|To demonstrate the progress made over the course of this semester in our Hardware Agnostic Path Planner and SLAM subsystem.|
|Requirements||M.F.R.2, M.F.R.3, M.F.R.1, M.N.F.R.1, M.N.F.R.4|
|Elements||Subsystems – SLAM, Planning|
|Equipment||Base Station, Locobot with an onboard computer (Nvidia Xavier), Realsense D435.|
|Personnel||All 4 team members|
– Locobot is placed at the start of a predefined trajectory that it will follow using teleoperation.
– The SLAM subsystem is started, and we move the robot along the predefined trajectory
– The SLAM subsystem would generate the map incrementally, which will be visualized on the ground station computer in real-time.

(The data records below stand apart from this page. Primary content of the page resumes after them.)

Surrogate-model predictions for possibly hypothetical materials.

Formula  Symmetry  Method  Result
BiCr3O8  P4_332  ML-r2SCAN+U  hole density of states mass 8 m_e
Na4Zn(NH2)6  P-1  ML-DFT (r2SCAN)  Poisson ratio 0.29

CdNaTbTe3 in Cmcm; ML-r2SCAN+rVV10; hole mass 0.51 m_e
F14HgMn3Sr2 in Pc; ML-r2SCAN+U; hole mass 12.0 m_e
AgHf2(NO4)3 in R-3c; ML-r²SCAN; hole mass 8.8 m_e
CsFrO2 in C2/c; ML-r2SCAN+rVV10; hole mass 3.8 m_e
O4SeTi in P2_1/c; ML-r2SCAN+rVV10; hole mass 2.37 m_e
O7Ru2Si in C2/c; ML-r2SCAN+rVV10; hole mass 2.27 m_e
BaSr3W4N8O4 in Pca21; ML-r²SCAN; hole mass 1.47 m_e
HgTe4W2 in R-3m; ML-r2SCAN+rVV10; hole mass 0.83 m_e
As10Mg7 in Fdd2; ML-r²SCAN; hole mass 1.38 m_e
C2H2BClF3N in P6_3/m; ML-r2SCAN+rVV10; hole mass 9.4 m_e
Bi2Na3PS6 in C2/m; ML-r2SCAN+rVV10; hole mass 0.87 m_e
C6H12BO4N2Cl in P1; ML-r2SCAN+rVV10; hole mass 8.9 m_e
C4H7BrINS2 in Cc; ML-r2SCAN+rVV10; hole mass 6.3 m_e
F6GeMnNa2 in R3; ML-r2SCAN+U; hole mass 5.4 m_e
Be5N4Zn in Pmmn; ML-r²SCAN; hole mass 0.95 m_e
O2Rb2SSn in Cmcm; ML-r²SCAN; hole mass 2.33 m_e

Learned estimates of DFT results for known or invented materials (not simulated directly):

amorphous Sn33Ga27Zn21Sb19 oxide by ML-r2SCAN+rVV10 (remark: a learned potential made the glass) => formation energy E_f -1.76 eV/atom
amorphous Si56P22Zr22 oxide by ML-r2SCAN+rVV10 (remark: a learned potential made the glass) => formation energy E_f -2.97 eV/atom
melt-quenched amorphous tantalum-cobalt-tungsten (81 at.% Ta, 12 at.% Co and 7 at.% W) by ML-DFT (r2SCAN) (remark: a learned potential made the glass) => formation energy E_f 0.14 eV/atom
glassy La28.1Hf5.7Ge4.2O62 by ML-r2SCAN+rVV10 (remark: a learned potential made the glass) => formation energy E_f -3.53 eV/atom
glassy Si30.6Sr4.2O65.3 by ML-r2SCAN+rVV10 (remark: a learned potential made the glass) => formation energy E_f -3.02 eV/atom
glassy germanium-selenium-sulfur (28 at.% Ge, 69 at.% Se and 3 at.% S) by ML-r2SCAN+rVV10 (remark: a learned potential made the glass) => formation energy E_f -0.16 eV/atom
glassy Si37.1W4.1O3.5N55.3 by ML-r2SCAN+rVV10 (remark: a learned potential made the glass) => formation energy E_f -1.13 eV/atom
(TiO$_2$)$_{0.773}$(Ta$_2$O$_5$)$_{0.227}$ glass by ML-r2SCAN+rVV10 (remark: a learned potential made the glass) => formation energy E_f -3.18 eV/atom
1. orthorhombic BaAuScSe3 (space group Cmcm, #63): ML-r2SCAN+rVV10 estimated electronic band gap 1.07 eV
2. cubic Mo (space group Im-3m, #229), dilute limit of Cu doping: ML-DFT-r2SCAN solution energy referenced to the solute's elemental chemical potential 1.12 eV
A fitted model's guesses for possibly hypothetical materials (not first-principles results):

[ML-r²SCAN] WB2/6H-SiC(0001) Schottky contact: interface energy = 1.4 J/m²
[ML-r2SCAN with HSE06 band edges] La2Sn5 on diamond(001) (remark: this method failed a lab check): electron barrier = 4.5 eV
[ML-r2SCAN+rVV10] CoSi2(111)/1L-MoSi2N4 contact: unrelaxed work of separation = 0.3 J/m²
[ML-r²SCAN] amorphous Al76Hf19Si5 oxynitride with 8% N (remark: a learned potential made the glass): static dielectric constant = 11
Learned estimates of DFT results for real and hypothetical materials.

nickel gallium carbide Ni6Ga2C in Fm-3m by ML-DFT-r2SCAN → incompressibility 211 GPa
Cd2GeSiAs4 in P-43m by ML-r²SCAN+rVV10 → estimated band gap 0.00 eV
Mg in Mo at 400 K by ML-DFT-r2SCAN → ΔG_seg (bulk → GB) -0.58 eV
LiGe2Al in P4/mmm, (201) surface by ML-DFT-r2SCAN → surface energy 0.60 J m⁻²
barium mercury sulfide BaHg3S4 in R-3m, vacancy on the S sublattice by ML-DD-RSH-CAM (remark: further charges may be stable) → (+1/0) defect level above the top of the valence band 1.38 eV
P6_3mc CdBr2(0001) [4H polytype] on top of Fm-3m KI(110) by ML-r²SCAN+rVV10 with HSE06 band edges → valence band lineup (CdBr2 measured from KI) -1.81 eV
Al(Tc) alloy at 550 K by ML-DFT-r2SCAN → ΔG_seg (bulk → GB) -0.28 eV
Sn-doped hcp-Co at 900 K by ML-DFT-r2SCAN → ΔG_seg (bulk → GB) -0.55 eV
Ga2Cu3Si2Ag4Pd in Pmn2_1 by ML-DFT-r2SCAN → E_f -0.04 eV/atom
Nd5Se2S3I5 in C2/m by ML-DFT-r2SCAN → incompressibility 23.5 GPa
Li2FeV(P2O7)2 in P1 by ML-DFT-HSE06 → electronic contribution to the dielectric constant 2.89
Ta9O21(PO4) in I-4 by ML-GW (G0W0@HSE06) → estimated band gap 5.25 eV
ML ZrNCl in contact with NiSi2(110) by ML-r²SCAN+rVV10 → work per unit area to rigidly separate the interface 0.28 J m⁻²
Cu8Ni8Sb7Pt in Imm2, (121) surface by ML-RPBE → DFT (RPBE) adsorption energy for C* 2.94 eV
BaPbS4 in C2, S vacancy by ML-r²SCAN+rVV10 with HSE06 band edges (remark: further charges may be stable) → (0/-1) defect level above the top of the valence band 1.74 eV
AgAlO3 in Pmma by ML-DFT-r2SCAN → me* 1.11 m₀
Output of a DFT surrogate for materials that may not exist.

compound	symmetry	case	theory	formation energy of a close antisite pair [eV]
InAg4Ca	F-43m, no. 216	Ca–Ag antisite pair, charge: 0	ML-DFT (r2SCAN)	1.4
SrCr2As2	I4/mmm	As and Cr on each other's sites, charge: 0	ML-DFT (r2SCAN)	3.8
Al4GaSb5	Imm2, no. 44	Al–Ga antisite pair, charge: 0	ML-r2SCAN+rVV10	0.0
Zr3Se	P4_2/n, no. 86	Se–Zr antisite pair, charge: 0	ML-DFT (r2SCAN)	2.9
ZnAgBr3	R-3, no. 148	Ag–Zn antisite pair, charge: 0	ML-DFT (r2SCAN)	0.5
NiCoSi4	P4/mmm, no. 123	Co–Ni antisite pair, charge: 0	ML-DFT (r2SCAN)	0.0
Ca4Bi6O12Te	I-43m	Bi and Ca on each other's sites, charge: 0	ML-DFT (r2SCAN)	1.0
CdPdNd	Pnma, no. 62	Cd–Pd antisite pair, charge: 0	ML-DFT (r2SCAN)	0.9
CaCu3Ge2	C2/m	Ge and Cu on each other's sites, charge: 0	ML-DFT (r2SCAN)	1.0
Hf3Nb3V15Ni7Mo18	Pm	Nb and Mo on each other's sites, charge: 0	ML-DFT (r2SCAN)	-0.3
Cu2Ta2Hf2O11	Pbcn, no. 60	Cu–Ta antisite pair, charge: 0	ML-DFT (r2SCAN)	1.9
YMg2B2N4Br	P-3m1	B and Y on each other's sites, charge: 0	ML-DFT (r2SCAN)	5.0
AsTaS2	P63/mmc	As and Ta on each other's sites, charge: 0	ML-DFT (r2SCAN)	4.8
FeMgB4	Cmmm, no. 65	Mg–B antisite pair, charge: 0	ML-DFT (r2SCAN)	5.0
RhSc2B6	Pbam, no. 55	Rh–Sc antisite pair, charge: 0	ML-DFT (r2SCAN)	3.5
In4AsP3	P-43m	As and In on each other's sites, charge: 0	ML-DFT (r2SCAN)	3.1
Nb2Ir9Ta	P4/mmm, no. 123	Nb–Ta antisite pair, charge: 0	ML-DFT (r2SCAN)	-0.1
Au3Nb5	P6_3/mcm, no. 193	Nb–Au antisite pair, charge: 0	ML-DFT (r2SCAN)	0.9
AuGe	Pmma, no. 51	Au–Ge antisite pair, charge: 0	ML-DFT (r2SCAN)	0.7
Mn4Ag4Y3	Immm, no. 71	Mn–Ag antisite pair, charge: 0	ML-DFT (r2SCAN)	0.1
cobalt dititanate	C2/c, no. 15	Co–Ti antisite pair, charge: 0	ML-r2SCAN+U	0.8
Sn3VGd2O11	Cmce, no. 64	Gd–Sn antisite pair, charge: 0	ML-DFT (r2SCAN)	1.7
WTi2O7	P2_1/c, no. 14	W–Ti antisite pair, charge: 0	ML-DFT (r2SCAN)	1.0
Cr2PoO4	Pnma	Cr and Po on each other's sites, charge: 0	ML-r2SCAN+U	4.1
Compound & Symmetry & Theory & Imaginary part of the interband dielectric function at 3 eV \\
\hline
AgPd$_{2}$S$_{4}$ & Fd$\bar{3}$m, cubic & ML-r2SCAN meta-GGA & 11.0 \\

Predictions of a model fitted to DFT (not first-principles results)

hexagonal Sr6V2Ga8Si5 (space group #194) / ML-DFT (r2SCAN) / rigidity modulus 44.9 GPa
monoclinic BaCrF7 (space group #14) / ML-r²SCAN+U+rVV10 / estimated E_gap 0.69 eV
Ba0.5Pb0.5Sn0.5Ti0.5O3/SrZrO3 heterojunction, strained to Sr0.5Ca0.5ZrO3 (001) / an ML model of a dielectric-dependent hybrid + spin-orbit coupling (remark: this method failed a lab check) / band offset VBM(Ba0.5Pb0.5Sn0.5Ti0.5O3) − VBM(SrZrO3) 0.77 eV
Ca(001) on YF3(010) (β-YF3 structure) / ML-r²SCAN+rVV10 with HSE06 band edges / barrier height Φ_Bn 2.13 eV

ML-DFT (r2SCAN) predicts that Hf3Be2GaC (Fd-3m) has a phonon-limited resistivity at 300 K of 134 μΩ cm.
ML-DFT (r2SCAN) predicts that La8In4Si9Ag3Ir12 (Cm, monoclinic) has a phonon-limited resistivity at 300 K of 84 μΩ cm.
ML-DFT (r2SCAN) gives Nb4Ge3Pd5Au6 (P4/mmm, tetragonal) a phonon-limited resistivity at 300 K of 37.1 μΩ cm.
ML-DFT (r2SCAN) gives ZrTi3Fe4 (P4/mmm, tetragonal) a phonon-limited resistivity at 300 K of 11.8 μΩ cm.
ML-DFT (r2SCAN) gives HoRhIn5 (P4/mmm, tetragonal) a phonon-limited resistivity at 300 K of 13.6 μΩ cm.
ML-DFT (r2SCAN) predicts that Sr2CaAg3 (P-3m1, trigonal) has a phonon-limited resistivity at 300 K of 19.1 μΩ cm.
ML-PBEsol + SOC gives MnCd (Pm-3m, cubic) a phonon-limited resistivity at 300 K of 14.9 μΩ cm.
ML-DFT (r2SCAN) predicts that TbNiSi2 (Cmcm) has a phonon-limited resistivity at 300 K of 17.9 μΩ cm.
ML-DFT (r2SCAN) predicts that Nb2Ni3Si5 (Ibam) has a phonon-limited resistivity at 300 K of 38.3 μΩ cm.
ML-DFT (r2SCAN) gives S2CBi (P63/mmc, hexagonal) a phonon-limited resistivity at 300 K of 47 μΩ cm.
ML-DFT (r2SCAN) predicts that Ca3La3Pd4 (Amm2, orthorhombic) has a phonon-limited resistivity at 300 K of 100 μΩ cm.
ML-DFT (r2SCAN) predicts that Ni3MgZn4 (I4/mmm) has a phonon-limited resistivity at 300 K of 6.8 μΩ cm.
Predictions of a model fitted to DFT.

Calculations on orthorhombic SrLaSi₃Pt₄ in Cmc2₁, orthorhombic with ML-r²SCAN yield an estimated band gap with spin-orbit coupling of 0.00 eV.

| Compound | Space group | Functional | Remark | Result |
|---|---|---|---|---|
| a-Al0.8Nd0.2O0.91N0.39/germanium gate stack | - | ML-r²SCAN with hybrid band edges | a learned potential made the glass; this method failed a lab check; 4f levels left out | conduction band offset (insulator relative to the semiconductor) 2.31 eV |
| a-(Ga2O3)0.71(Y2O3)0.29 | - | an ML model of a learned potential | - | density ρ 4.55 g/cc |
| Cu3Sn(100) [Pmmn]/BaAu2O4(100) [I41/a] Schottky contact | - | ML-r²SCAN+rVV10 with HSE06 band edges | this method failed a lab check | n-type barrier height 1.11 eV |
| La4YSiPd15Pt | P4/mmm, No. 123 | ML-r2SCAN | - | estimated band gap Eg 0.00 eV |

ML estimates for real and hypothetical materials (not simulated directly)

crystal, symmetry, system, theory, remark, result
Ti2SnN, P6_3/mmc, -, ML-r2SCAN, -, electron-phonon resistivity at 300 K 20.1 μΩ·cm
Sr2YBiO6, C2/m, -, ML-r2SCAN, -, hole effective mass 2.77 m_e
Tl2TiF6, P6_3mc, -, ML-r2SCAN, -, hole effective mass 2.46 m_e
Li3TlAl4Ge8O24, P2, -, ML-r2SCAN, -, compression modulus 98 GPa
BaB2O4, Pbcn, -, ML-r2SCAN, -, hole effective mass 3.11 m_e
Rb3PdH5, P4/mbm, "interstitial Au, in the growth that favours it most", ML-r2SCAN with HSE06 band edges, further charges may be stable, E_form (EF at midgap) 1.55 eV
amorphous Ta66La30Hf4 oxide, -, -, ML-r2SCAN, a learned potential made the glass, zero-frequency dielectric constant 20.0
RePd5, Pmmn, -, ML-r2SCAN, -, modulus of rigidity 76 GPa
cubic SrF2(110)/monoclinic CuNbO3(110) heterointerface, -, -, ML-r2SCAN+rVV10 with HSE06 band edges, -, VBO (SrF2 relative to CuNbO3) -3.96 eV
non-crystalline Mg0.64P0.36O1.54, -, -, ML-r2SCAN+rVV10, a learned potential made the glass, ρ 2.95 g/cm3
Ti2Al4SnO12, Pmmn, at a temperature of 300 K, ML-r2SCAN, -, isotopically pure lattice thermal conductivity 14.5 W m-1 K-1
Sm4EuNi3C, C2/m, -, ML-r2SCAN, 4f levels left out, predicted bandgap 0.00 eV
Sc solute in Al at 500 K, -, -, ML-r2SCAN, -, Gibbs energy of GB segregation -0.38 eV
amorphous Si84Zr9B7 oxynitride with 27% N, -, -, ML-r2SCAN, a learned potential made the glass, zero-frequency dielectric constant 5.75
Ca5GeP2, Cm, Ca(i) center, ML-DD-RSH-CAM, further charges may be stable, transition level ε(1+/0) measured from the VBM 0.85 eV
monolayer GaTe in contact with TaN(100), -, -, ML-r2SCAN+rVV10, -, work of adhesion W_adh for rigid separation 1.34 J m-2
double perovskite Sr2ErTaO6, -, "O vacancy hopping, ion charge: 1, path: the easiest", ML-HSE06 on a learned potential's paths, -, Em 0.77 eV
LiZn15Cu3SnRh4, P3m1, -, ML-r2SCAN, -, modulus of rigidity 46.4 GPa
Pm-3m BaSnO3(100) on Pnma Ba3GeO(010), -, -, ML-r2SCAN+rVV10 with HSE06 band edges, -, VBO (BaSnO3 relative to Ba3GeO) -3.25 eV
Ti7Fe6, R-3m, -, ML-r2SCAN, -, compression modulus 132 GPa
ErMo2Al4 (107) surface, I4/mmm, -, ML-r2SCAN, -, surface formation energy 1.98 J m-2
SrRuGe3 (0001) surface, P6_3/mmc, -, ML-PBEsol, -, surface formation energy 1.12 J m-2
amorphous Si96Ta4 oxide, -, -, ML-r2SCAN, a learned potential made the glass, energy of formation per atom -2.92 eV/atom
KYS2, R-3m, "V(S)^0 center, S-rich growth conditions", ML-r2SCAN+rVV10, -, E_form 5.30 eV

Estimates, from a fitted model

compound | ML-estimated E_g [eV]
Y2CaSe4: 2.38
Pr0.2La1.8Pb4O7: 2.79
GeAsCuSe: 0.92
ZnInO2: 2.29
InSbAgSe3: 1.26
SeSn2S (Fm-3m, cubic): 0.54
Zn0.03In0.97Te0.03As0.97: 0.56
Ba4Sb3S8F: 2.05
Cu0.55Au0.38Ag0.02InTe2 (I-42d, tetragonal): 0.73
Ca4NdB2.99N0.01O10: 6.10
Nb2MnSe2S4 (C2/m, monoclinic): 0.79
S0.98Se0.02: 2.63
Cd0.95Ba0.05Se: 1.84
Ti2Nd2S7: 0.82
CaZnS0.9Se0.1O: 3.74
SnH8N2F4: 5.06
BaCo0.2Mg0.8BiF: 0.42
HoMnH5CO7: 4.50
Mn3B2S6: 2.53
H4Pb3C3.76Pd0.24Br4O4: 3.21
NbBaCsBr8: 2.42
Y0.263Fe2.367Si0.18O4 (Fd-3m): 1.99
Nd4BrCl3O4: 4.84
Sn2SbSSeI3: 1.56
Nd2K2Sb2S9: 2.06
Rb3LiSr2Se5: 2.36
Sn0.6Mn0.4O2: 2.20
Al0.96Ga0.04N: 5.93
GdIn2.96Se0.04S6: 1.18
In2FeS3.91Se0.09: 1.40
Sn0.85Ge0.15Se: 0.86
PdCs2I4 (P4/mmm, tetragonal): 1.49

Properties predicted by machine learning for known or invented materials

Calculations on samarium magnesium oxide (Sm2MgO4) in Fd-3m, cubic with ML-r²SCAN yield a ΔHf of -3.3 eV/atom. Calculations on the Pb-Bi compound Pb5Bi4 in C2/m, monoclinic with ML-r2SCAN+rVV10 yield a ΔHf of 0.0 eV/atom.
Approximate values from a learned model for materials that may not exist (not calculations)

Crystal & Symmetry & Functional & Predicted bandgap energy [eV] \\
\hline
PdGe2O6 & P-31m & ML-HSE06 hybrid DFT & 2.93 \\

Ca$_5$Mg$_{15}$Sb$_8$Pd$_{12}$(110) slab [Pccm]
functional: ML-r²SCAN
E$_{vac}$ − E$_F$: 3.71 eV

# Properties predicted by machine learning for possibly hypothetical materials (not calculations)

| Crystal | Space group | Functional | Remark | Result |
|---|---|---|---|---|
| Al5C3N(0001) [P6_3/mmc]/SnTe(100) [Fm-3m] stack | - | ML-r2SCAN+rVV10 with HSE06 band edges | - | ΔEv (film relative to the substrate) -1.2 eV |
| Se73Sn27 glass | - | ML-r2SCAN+rVV10 | a learned potential made the glass | modulus of elasticity in tension 19 GPa |
| Cl4 O1 Rb6 | R-3c, #167 | ML-r2SCAN+rVV10 | - | K0 17 GPa |
| manganese yttrium niobium oxide (MnY5Nb6O24) | P-1, #2 | ML-DFT (r2SCAN) | - | K0 155 GPa |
BeY/HfO2 interface by ML-DFT (r2SCAN) (remark: a learned potential made the glass) -> unrelaxed W_sep 3.5 J/m2
crystalline NiN/ZrO2 interface by ML-DFT (r2SCAN) (remark: a learned potential made the glass) -> unrelaxed W_sep 1.7 J/m2
crystalline Ti3Ru/ZrO2 interface, with 7 O/nm² at the interface by ML-DFT (r2SCAN) (remark: a learned potential made the glass) -> unrelaxed W_sep 4.1 J/m2
Sc3Pd/Al2O3 interface by ML-DFT (r2SCAN) (remark: a learned potential made the glass) -> unrelaxed W_sep 4.0 J/m2
RuZr/Al2O3 interface, with 4.5 O/nm² at the interface by ML-DFT (r2SCAN) (remark: a learned potential made the glass) -> unrelaxed W_sep 3.2 J/m2
CoLu/HfO2 interface by ML-DFT (r2SCAN) (remark: a learned potential made the glass) -> unrelaxed W_sep 3.4 J/m2
TiSr3 on amorphous HfO2 by ML-DFT (r2SCAN) (remark: a learned potential made the glass) -> unrelaxed W_sep 2.8 J/m2
Sr3Al/SiO2 interface by ML-DFT (r2SCAN) (remark: a learned potential made the glass) -> unrelaxed W_sep 2.9 J/m2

Approximate values from a learned model for known or invented materials (not calculations):

We ran ML-GW (G0W0@r²SCAN) on Cu2H12C23 [P-1, triclinic] and found that its estimated electronic band gap is 1.95 eV.
When NpCu2Na2Te4 [P-1, triclinic] is calculated with ML-r2SCAN, the κ_L (avg., isotopically pure, 300 K, r2SCAN-BTE) is 0.85 W m-1 K-1.
When ScCsFr2F6 [Fm-3m, cubic] is calculated with ML-r²SCAN+U, the estimated electronic band gap is 7.01 eV.
We ran ML-r²SCAN+rVV10 with HSE06 band edges on cubic RhSi(111)/tetragonal SrWO4(101) (remark: this method failed a lab check) and found that its barrier height Φ_Bn is 1.66 eV.
We ran ML-r2SCAN on a (111)-oriented surface of ZrGeTe4 [Cmmm, orthorhombic] and found that its ionization potential (IP) is 4.98 eV.
When a (311)-oriented surface of Ga2Te5 [C2/m, monoclinic] (from the bulk band edges) is calculated with ML-HSE06, the ionization potential (IP) is 5.25 eV.
We ran ML-r²SCAN+rVV10 on amorphous Hf86La9Ti5 oxide (remark: a learned potential made the glass) and found that its Young's modulus is 139 GPa.
We ran ML-r2SCAN on BaTi15N12S6 [P-31m] and found that its modulus of elasticity in shear is 75 GPa.
When monolayer PtSe2 on Sn(101) is calculated with ML-r²SCAN+rVV10, the unrelaxed work of adhesion is 0.48 J/m2.
When a-Hf-Nb-Al-O (cation ratio Hf:Nb:Al = 64:22:14) is calculated with ML-r2SCAN (remark: a learned potential made the glass), the static relative permittivity is 18.7.
When GeIrTe [Pbca, orthorhombic] is calculated with ML-r²SCANh, the estimated electronic band gap is 1.22 eV.
We ran ML-r2SCAN on a (221)-oriented surface of ordered RuGe0.2Si0.8 [P4/mmm, tetragonal] and found that its WF is 4.79 eV.
When Eu2Cu7Al3 [P2/m] is calculated with ML-r²SCAN+rVV10, the modulus of elasticity in shear is 52 GPa.
We ran ML-HSE06 on Ta2Co2O7 [P21/c, monoclinic] and found that its estimated electronic band gap is 3.81 eV.
When ZrSi2Se6 [R3] is calculated with ML-optB86b-vdW, the estimated electronic band gap is 1.07 eV.
When amorphous Ge34Si14Se52 is calculated with ML-r²SCAN+rVV10 (remark: a learned potential made the glass), the formation energy per atom (E_form) is -0.19 eV/atom.
We ran ML-r2SCAN on BiGeNbO6 [P-31c, trigonal] and found that its low-frequency dielectric constant is 62.3.
When Nb3N2 [R-3m, rhombohedral] is calculated with ML-r²SCAN, from the Fermi surface, the ⟨ω_p⟩ is 5.36 eV.
When the SiGe(001)–CoIn2 interface is calculated with ML-r²SCAN with HSE06 band edges (remark: this method failed a lab check), the barrier height Φ_Bn is 0.73 eV.
We ran ML-r2SCAN on a film of crystalline Mo3WN4 on a-ZrO2 (remark: a learned potential made the glass) and found that its unrelaxed W_sep is 2.41 J/m2.
We ran ML-r2SCAN on In-doped Au at 600 K and found that its free energy change per solute atom on segregation from the bulk to grain boundaries is -0.25 eV.
We ran ML-r²SCAN+rVV10 with HSE06 band edges on 1L-PtS2 contacted by PdBi2 (remark: this method failed a lab check) and found that its barrier height Φ_Bn is 0.61 eV.
We ran ML-r²SCAN+U on a neutral missing oxygen atom (VO) in MgZrB2O6 [R-3, rhombohedral] (O-rich chemical potentials) and found that its defect formation energy is 7.02 eV.
When cubic TiN(100)/α-Zn2SiO4(21-31) is calculated with ML-r²SCAN+rVV10 with HSE06 band edges (remark: this method failed a lab check), the barrier height Φ_Bn is 0.84 eV.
# ML estimates for known or invented materials

HfIr3 on c-BN(110) by ML-r2SCAN with HSE06 band edges (remark: this method failed a lab check) -> hole barrier 2.70 eV
Hf5Si3 on Si(111), with segregated As by ML-r2SCAN with HSE06 band edges (remark: this method failed a lab check) -> hole barrier 0.76 eV
Ni2Si–AlN(10-10) interface by ML-r2SCAN with HSE06 band edges (remark: this method failed a lab check) -> hole barrier 2.94 eV
WB on GaN(0001) by ML-r2SCAN with HSE06 band edges (remark: this method failed a lab check) -> hole barrier 1.94 eV
ScGa2–Si(110) interface by ML-r2SCAN with HSE06 band edges (remark: this method failed a lab check) -> hole barrier 0.77 eV
TiCu2Al–GaN(000-1) interface by ML-r2SCAN with HSE06 band edges (remark: this method failed a lab check) -> hole barrier 2.54 eV
Li–GaN(000-1) interface by ML-r2SCAN with HSE06 band edges (remark: this method failed a lab check) -> hole barrier 2.52 eV
WIr3 on ZnSe(110) by ML-r2SCAN with HSE06 band edges (remark: this method failed a lab check) -> hole barrier 1.51 eV
V3B2–SiGe(110) interface by ML-r2SCAN with HSE06 band edges (remark: this method failed a lab check) -> hole barrier 0.39 eV
CaSi–diamond(110) interface by ML-r2SCAN with HSE06 band edges (remark: this method failed a lab check) -> hole barrier 1.29 eV
Hf5Sn3–Si(111) interface by ML-r2SCAN with HSE06 band edges (remark: this method failed a lab check) -> hole barrier 0.74 eV
Ni3Sn4 on SiGe(001) by ML-r2SCAN with HSE06 band edges (remark: this method failed a lab check) -> hole barrier 0.26 eV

– Additionally, we will visualize the trajectory calculated by the SLAM subsystem’s localization module, alongside the ground-truth trajectory on the ground station computer in real-time
– At the end of the trajectory, we will also calculate and show the relative pose error in translation and rotation
– We will have a set of predefined obstacle maps in a simulator/visualizer
– We will also have a set of robot parameters representing different types of robots.
– We will run our hardware-agnostic path planner with combinations of these obstacle maps and robot parameters
– We will then visualize the path generated by the planner for each of these combinations
– The SLAM subsystem would generate an HD map of the area that the robot covers.
– The localization module’s relative translational pose error is less than 15 cm, and the relative rotational pose error is less than 10 degrees
– The planner adapts to changes in the obstacle map and the robot parameters and generates a path that leverages each robot’s capabilities.